Ocwen Financial Corp. announced a number of items in a recent filing with the Securities and Exchange Commission (SEC).
Ocwen entered into a new agreement with New Residential Investment Corp. over mortgage servicing rights (MSRs), came to agreement with two more states to settle regulatory matters, made a decision on the future of its automotive capital services business and completed the settlement of a class-action lawsuit against the firm.
The biggest news is on the new agreement with New Residential, which works to convert New Residential’s current right to MSRs to fully owned MSRs.
“In effect, the new arrangements provided for the conversion of the existing arrangements into a more traditional subservicing arrangement and involved upfront payments to Ocwen for MSRs to be transferred to New Residential over time,” Ocwen’s 8-K filing with the SEC stated of the original agreement announced in July 2017.

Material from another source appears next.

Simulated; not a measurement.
{"material": "amorphous SiO₂/largely crystalline HfO₂ with an oxide layer of 75% Sn and 25% Al", "family": "dipole layers between amorphous silica and largely crystalline hafnia", "design": {"dopant": "Sn", "codopant": "Al", "share": 25}, "added_cations_1e14_per_cm2": {"Al": 1.81, "Sn": 5.44}, "method": "Learned potentials made this structure. NEP89 quenched the two films, and PET-MAD relaxed them, and then, with every mass set to 25 u, melted the middle of the stack at 5000 K, held it at 3200 K for 4.5 ps, cooled it to 1400 K in 9 ps and then to 100 K, and relaxed it. r²SCAN at 500 eV (PAW, Γ point, dipole correction) then relaxed it for up to 12 steps, towards 0.12 eV/Å. Atoms tagged 0 stayed where the potentials put them, and those tagged 2 moved as one body. The undoped stacks' and crystalline oxides' values were calculated beforehand in the DFT code, with the same PAW files. A threshold shift is the vacuum step of a blank, which is the same stack with a layer of HfO₂, less this stack's.", "check_against_measurements": "This method missed its check: for six elements, differences between mean shifts were 0.32 V off, where 0.25 was allowed and predicting no change gives 0.44. That supports a large change's direction, and not its size. The other quantities are unchecked. Measured with Al alone, in other stacks: +40 mV for each 10¹⁴/cm² (Suarez-Segovia et al., IEEE Electron Device Letters), and +0.12 V for 0.56 nm of its oxide (Zheng et al., IEEE Transactions on Electron Devices, 2022). No measured shift was compared for Sn.", "limits": "There is no silicon channel, gate metal or fixed charge, and the layer was put at the interface by hand. The potentials have no explicit long-range electrostatics. PET-MAD's energies favour large dipoles more than r²SCAN's do, so it probably exaggerates differences between layers. The slab's free faces can set its gap. The melt's height is fixed by an assumed volume for each oxide, which the added thickness mostly repeats.", "note": "This is one small glass. Its step scatters from glass to glass by 0.6 to 1.2 V, depending on the layer, so only the mean of many is a prediction. A state's shares are as the DFT code divides it among the atoms, and another division would give other shares.", "zero_of_the_shifts": "The blank only adds HfO₂ to HfO₂, which should shift nothing, yet its vacuum step lies 0.26 ± 0.05 V from that of the stack with no layer, for an unknown cause. So the zero of these shifts is unsure by about that much, and those from the blank were mostly more negative than the measured ones.", "threshold_shift_of_all_cells_V": {"mean": 0.015, "standard_error": 0.067, "cells": 117, "mean_from_the_stack_with_no_layer": 0.282}, "r2SCAN": {"vacuum_step_hafnia_less_silica_eV": -1.16, "slab_gap_eV": 2.534, "highest_filled_state_shares": {"O": 0.96, "Si": 0.0, "Hf": 0.04, "Sn": 0.0, "Al": 0.0}, "lowest_empty_state_shares": {"O": 0.57, "Si": 0.04, "Hf": 0.02, "Sn": 0.36, "Al": 0.0}, "threshold_shift_V": -0.262, "largest_force_left_eV_per_angstrom": 0.093, "dopants": {"Al": {"effective_coordination_number": 4.29, "oxygen_bond_angstrom": 1.856, "share_of_its_oxygens_on_Si": 0.12, "share_of_its_oxygens_on_Hf": 0.62}, "Sn": {"effective_coordination_number": 4.64, "oxygen_bond_angstrom": 2.015, "share_of_its_oxygens_on_Si": 0.38, "share_of_its_oxygens_on_Hf": 0.48}}, "Si_O_Si_bridges": 38, "oxygens_on_one_Si": 20, "O_O_bonds": 0}, "structure_from_the_learned_potentials": {"cell_angstrom": [10.5, 10.5, 29.0], "elements": "O O Si O O O O O O Si Si O Si Si Si O O O Si O O O Si O O O Si Si O O Si O O O Si O Si O O Si O O O O O Si O Si O Si Si O O Si Si Si O O O O O Si O O O O Si Si O O O O Hf Hf O Hf O O Hf O Hf O O Hf Hf O Hf O Hf O O O O O O Hf O O O O O Hf O Hf O O Hf Hf O O Hf O O O O O O O O O Hf O O O O Hf O O Hf Hf Hf O O Hf O Hf Hf O O O O O Hf O Sn O O Sn Sn O Al O O Al O O O O O Sn O Sn O O Sn O O", "tags": "10000100011111010100010000011110100100011101110110011100100100010010101011121212111122212122221111112211112121212221212212112212111122222222112211111111111111111111111", "positions_angstrom": [[5.319, 4.329, 10.137], [2.27, 1.735, 8.355], [4.449, 5.534, 6.157], [8.019, 7.15, 5.164], [8.524, 3.012, 6.389], [0.499, 4.63, 10.418], [5.318, 6.712, 5.416], [0.569, 9.319, 8.604], [6.514, 10.289, 7.655], [2.585, 0.712, 9.619], [2.64, 9.391, 16.92], [5.878, 8.771, 9.735], [3.805, 2.567, 18.19], [0.803, 10.172, 11.958], [6.81, 8.898, 8.472], [8.181, 6.976, 14.007], [5.598, 1.404, 5.792], [8.383, 8.911, 9.147], [6.651, 0.181, 6.056], [6.735, 7.722, 7.362], [9.37, 0.597, 7.808], [2.546, 3.718, 12.047], [8.494, 4.187, 7.502], [1.124, 5.967, 8.28], [9.398, 8.479, 6.855], [2.342, 7.92, 7.133], [1.857, 1.486, 6.767], [9.48, 4.278, 10.063], [3.474, 1.506, 10.726], [1.976, 9.48, 12.783], [8.267, 3.665, 12.603], [7.057, 4.287, 8.202], [0.303, 7.297, 10.428], [2.818, 5.676, 6.063], [5.484, 4.293, 8.546], [8.822, 0.467, 18.034], [4.62, 2.615, 6.289], [8.17, 0.663, 5.62], [8.886, 5.684, 7.085], [6.226, 9.348, 11.223], [9.82, 9.307, 11.743], [7.212, 8.155, 11.875], [1.88, 10.378, 6.535], [0.015, 0.915, 12.74], [8.91, 3.209, 11.165], [1.162, 6.022, 9.926], [4.791, 5.529, 7.752], [2.863, 5.33, 12.204], [2.92, 1.486, 13.448], [1.972, 9.331, 7.768], [1.638, 6.504, 6.813], [8.59, 5.678, 10.266], [7.793, 2.207, 13.284], [5.443, 4.301, 11.757], [9.27, 1.555, 6.485], [6.573, 7.714, 5.742], [4.851, 9.576, 11.952], [0.367, 1.914, 6.208], [4.869, 4.063, 5.557], [4.968, 2.841, 12.334], [4.868, 2.918, 7.891], [9.285, 6.987, 6.203], [3.149, 9.836, 8.76], [6.924, 4.519, 12.316], [9.59, 3.572, 8.53], [6.321, 9.27, 5.27], [3.41, 2.351, 12.143], [9.541, 9.507, 8.111], [1.305, 0.267, 10.53], [3.066, 2.214, 5.97], [2.547, 6.057, 10.761], [0.346, 6.641, 5.812], [3.188, 6.869, 18.16], [1.351, 4.396, 19.622], [10.21, 0.524, 20.248], [3.196, 0.713, 22.298], [6.706, 0.542, 20.238], [8.446, 9.805, 21.82], [1.844, 1.772, 15.34], [6.694, 7.4, 23.833], [8.809, 2.528, 17.601], [6.683, 5.963, 16.254], [9.87, 8.602, 19.388], [3.839, 9.846, 13.669], [10.195, 5.961, 22.31], [3.192, 4.587, 23.783], [8.449, 3.296, 23.406], [5.405, 0.479, 14.265], [4.947, 8.548, 23.404], [7.621, 1.417, 16.175], [1.447, 7.077, 22.017], [4.944, 1.832, 22.013], [4.946, 7.079, 22.015], [3.194, 9.837, 23.766], [6.673, 5.572, 20.221], [8.439, 9.975, 19.718], [0.009, 1.112, 15.822], [8.694, 3.881, 16.256], [4.795, 3.957, 18.21], [10.308, 5.753, 20.207], [10.194, 7.399, 23.832], [3.196, 5.96, 22.31], [3.138, 0.077, 20.215], [0.039, 7.28, 17.949], [2.676, 2.933, 19.298], [1.473, 3.684, 15.138], [6.695, 5.963, 22.307], [1.796, 5.558, 15.426], [10.2, 2.147, 23.826], [2.158, 5.951, 13.511], [8.446, 8.551, 23.404], [8.602, 6.388, 18.25], [8.451, 4.555, 21.827], [1.45, 1.831, 22.008], [1.441, 9.803, 21.819], [1.658, 10.3, 17.82], [6.698, 9.843, 23.776], [1.745, 7.884, 19.202], [4.951, 9.804, 21.82], [10.2, 4.589, 23.784], [1.255, 9.795, 19.712], [3.196, 2.143, 23.833], [10.155, 3.507, 18.925], [7.224, 8.782, 16.345], [4.941, 4.553, 21.827], [4.945, 3.296, 23.408], [6.732, 8.812, 19.117], [6.696, 4.59, 23.778], [4.994, 10.187, 19.511], [8.516, 4.837, 19.684], [9.025, 10.263, 16.123], [3.315, 5.665, 20.013], [8.444, 7.08, 22.015], [10.198, 0.712, 22.3], [6.696, 2.15, 23.829], [1.446, 8.547, 23.404], [6.696, 0.714, 22.301], [3.198, 7.397, 23.836], [10.195, 9.841, 23.775], [8.447, 1.831, 22.013], [7.191, 0.173, 11.197], [7.562, 3.34, 18.818], [1.448, 3.296, 23.406], [1.446, 4.552, 21.824], [8.961, 7.539, 11.03], [8.163, 9.912, 14.183], [5.188, 6.454, 18.39], [8.61, 0.424, 12.532], [6.346, 2.031, 14.842], [3.966, 8.962, 17.89], [5.219, 4.879, 16.576], [9.214, 4.494, 13.561], [4.486, 5.451, 12.353], [5.029, 5.084, 19.719], [10.424, 6.156, 15.947], [2.857, 10.212, 15.534], [5.505, 3.665, 15.352], [3.63, 5.686, 16.378], [9.932, 8.655, 16.695], [6.83, 8.326, 14.423], [4.902, 8.266, 14.353], [8.655, 5.507, 15.234], [3.089, 2.313, 16.765], [1.507, 5.584, 17.974], [6.888, 7.374, 17.747], [2.066, 7.85, 16.628], [4.784, 1.315, 18.472]]}, "structure_after_r2SCAN": {"cell_angstrom": [10.5, 10.5, 29.0], "elements": "O O Si O O O O O O Si Si O Si Si Si O O O Si O O O Si O O O Si Si O O Si O O O Si O Si O O Si O O O O O Si O Si O Si Si O O Si Si Si O O O O O Si O O O O Si Si O O O O Hf Hf O Hf O O Hf O Hf O O Hf Hf O Hf O Hf O O O O O O Hf O O O O O Hf O Hf O O Hf Hf O O Hf O O O O O O O O O Hf O O O O Hf O O Hf Hf Hf O O Hf O Hf Hf O O O O O Hf O Sn O O Sn Sn O Al O O Al O O O O O Sn O Sn O O Sn O O", "tags": "10000100011111010100010000011110100100011101110110011100100100010010101011121212111122212122221111112211112121212221212212112212111122222222112211111111111111111111111", "positions_angstrom": [[5.366, 4.279, 10.139], [2.27, 1.735, 8.355], [4.449, 5.534, 6.157], [8.019, 7.15, 5.164], [8.524, 3.012, 6.389], [0.599, 4.485, 10.378], [5.318, 6.712, 5.416], [0.569, 9.319, 8.604], [6.514, 10.289, 7.655], [2.624, 0.698, 9.587], [2.854, 9.118, 16.658], [5.873, 8.656, 9.705], [4.098, 2.294, 17.881], [0.896, 10.032, 11.913], [6.81, 8.898, 8.472], [8.628, 6.886, 13.56], [5.598, 1.404, 5.792], [8.354, 8.978, 9.097], [6.651, 0.181, 6.056], [6.735, 7.722, 7.362], [9.37, 0.597, 7.808], [2.694, 3.602, 11.954], [8.494, 4.187, 7.502], [1.124, 5.967, 8.28], [9.398, 8.479, 6.855], [2.342, 7.92, 7.133], [1.857, 1.486, 6.767], [9.558, 4.178, 10.066], [3.612, 1.458, 10.608], [2.06, 9.287, 12.696], [8.355, 3.484, 12.461], [7.057, 4.287, 8.202], [0.378, 7.109, 10.618], [2.818, 5.676, 6.063], [5.484, 4.293, 8.546], [9.04, 0.19, 17.732], [4.62, 2.615, 6.289], [8.17, 0.663, 5.62], [8.886, 5.684, 7.085], [6.268, 9.302, 11.134], [9.908, 9.181, 11.673], [7.207, 8.12, 11.882], [1.88, 10.378, 6.535], [0.123, 0.759, 12.744], [8.962, 2.992, 11.032], [1.222, 5.915, 9.922], [4.791, 5.529, 7.752], [2.985, 5.215, 12.075], [3.04, 1.306, 13.283], [1.972, 9.331, 7.768], [1.638, 6.504, 6.813], [8.683, 5.542, 10.417], [7.908, 2.055, 13.167], [5.54, 4.196, 11.743], [9.27, 1.555, 6.485], [6.573, 7.714, 5.742], [4.857, 9.599, 11.76], [0.367, 1.914, 6.208], [4.869, 4.063, 5.557], [5.097, 2.717, 12.285], [4.868, 2.918, 7.891], [9.285, 6.987, 6.203], [3.149, 9.836, 8.76], [7.03, 4.397, 12.302], [9.59, 3.572, 8.53], [6.321, 9.27, 5.27], [3.548, 2.231, 12.04], [9.541, 9.507, 8.111], [1.378, 0.259, 10.541], [3.066, 2.214, 5.97], [2.684, 5.91, 10.624], [0.346, 6.641, 5.812], [3.505, 6.6, 17.83], [1.64, 4.119, 19.267], [10.49, 0.237, 19.901], [3.501, 0.414, 21.952], [6.988, 0.256, 19.892], [8.751, 9.506, 21.473], [2.007, 1.568, 15.135], [7.0, 7.101, 23.486], [9.18, 2.248, 17.195], [7.022, 5.845, 15.719], [10.14, 8.298, 19.114], [3.975, 9.626, 13.512], [10.501, 5.662, 21.963], [3.497, 4.288, 23.437], [8.754, 2.997, 23.059], [5.514, 0.273, 14.149], [5.252, 8.249, 23.057], [7.824, 1.145, 15.937], [1.752, 6.778, 21.671], [5.25, 1.532, 21.666], [5.252, 6.78, 21.668], [3.499, 9.538, 23.42], [6.962, 5.293, 19.861], [8.715, 9.695, 19.393], [0.155, 1.01, 15.733], [8.854, 3.622, 15.892], [5.11, 3.649, 17.919], [10.603, 5.464, 19.837], [10.5, 7.1, 23.486], [3.501, 5.661, 21.963], [3.44, -0.223, 19.874], [0.302, 7.005, 17.678], [3.005, 2.675, 19.021], [1.66, 3.474, 14.916], [7.0, 5.664, 21.96], [2.007, 5.339, 15.229], [10.505, 1.847, 23.48], [2.209, 5.847, 13.33], [8.751, 8.252, 23.058], [8.852, 6.085, 17.904], [8.756, 4.256, 21.48], [1.755, 1.532, 21.661], [1.747, 9.503, 21.473], [1.903, 10.044, 17.559], [7.003, 9.544, 23.429], [2.029, 7.589, 18.877], [5.256, 9.504, 21.474], [10.506, 4.29, 23.437], [1.526, 9.484, 19.418], [3.501, 1.844, 23.486], [10.52, 3.241, 18.5], [7.486, 8.528, 15.989], [5.247, 4.254, 21.48], [5.25, 2.997, 23.061], [6.989, 8.507, 18.776], [7.002, 4.29, 23.431], [5.286, 9.911, 19.17], [8.796, 4.524, 19.343], [9.236, 10.001, 15.844], [3.678, 5.433, 19.644], [8.75, 6.781, 21.669], [10.503, 0.412, 21.953], [7.001, 1.85, 23.482], [1.751, 8.247, 23.058], [7.001, 0.415, 21.954], [3.504, 7.098, 23.489], [10.5, 9.542, 23.428], [8.752, 1.532, 21.666], [7.233, 0.119, 11.105], [7.932, 3.012, 18.501], [1.754, 2.996, 23.059], [1.751, 4.252, 21.478], [9.124, 7.202, 11.528], [8.305, 9.743, 13.947], [5.565, 6.046, 17.853], [8.73, 0.321, 12.343], [6.48, 1.807, 14.715], [4.222, 8.655, 17.556], [5.507, 4.737, 16.332], [9.426, 4.341, 13.262], [4.591, 5.347, 12.348], [5.342, 4.734, 19.409], [10.615, 5.928, 15.705], [3.0, 10.002, 15.318], [5.752, 3.509, 15.132], [3.89, 5.46, 16.06], [10.15, 8.413, 16.454], [7.032, 8.116, 14.061], [5.096, 8.044, 14.102], [8.905, 5.296, 14.934], [3.34, 2.101, 16.473], [1.811, 5.32, 17.619], [7.214, 7.125, 17.382], [2.281, 7.586, 16.336], [5.049, 1.007, 18.087]]}, "run_times": ["melt and quench of 2 cells with the learned potential PET-MAD, 64 runs (167 atoms): 3,048 to 6,376 s each on 4 vCPUs (AMD EPYC, Intel Xeon).", "r²SCAN relaxation, 128 runs (167 atoms): 121 to 1,069 s each on 16 vCPUs (AMD EPYC, Intel Xeon).", "HSE06 single point, 2 runs (167 atoms): 649 to 962 s each on 16 vCPUs (Intel Xeon)."]}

Under the existing agreements, Ocwen sold and transferred certain rights to MSRs and other assets related to mortgage servicing rights to for loans with an unpaid principal balance of $86.8 billion as of the opening balances Jan. 1, 2018.
Under the new deal, Ocwen will continue to service the mortgage loans related to those MSRs until the necessary third-party consents are obtained to transfer them to New Residential. Ocwen will be paid $279.6 million up front and receive substantially identical compensation for servicing the related mortgage loans underlying the MSRs that it would receive if the MSRs had been transferred to New Residential as named servicer and Ocwen subserviced such mortgage loans for New Residential as named servicer.
In addition, New Residential agrees to waive any rights it may have had to replace Ocwen as named servicer with respect to the MSRs based on Ocwen’s residential servicer rating agency related downgrades.
On the state front, Ocwen came to agreements with North Carolina and South Dakota to settle regulatory actions taken. Ocwen said the agreements contain key terms that are similar to the agreements Ocwen previously disclosed.
That brings a total of 27 jurisdictions which have reached settlements with Ocwen, leaving six more unsettled, four regulatory agencies and two state attorneys general.
The company also publicly announced it completed its strategic review of its automotive capital services business and that it would exit the business.
“As part of this strategic assessment, Ocwen has been evaluating its long-term strategy for its Automotive Capital Services, Inc. business which provides floor plan lending to independent car dealers. Ocwen has determined that it will exit this business,” the filing stated. “We will be providing some transition-related support to existing customers, and we expect to have fully exited the business by the end of the second quarter of 2018. We do not expect the exit to have a material impact on earnings.”
Finally, Ocwen said it had completed the stock distribution required to settle a class action lawsuit filed against it in Florida district court, with the judgment approved Dec. 22. It also paid down $20 million of its senior secured term loan, leaving about $298.3 million outstanding under its senior secured term loan.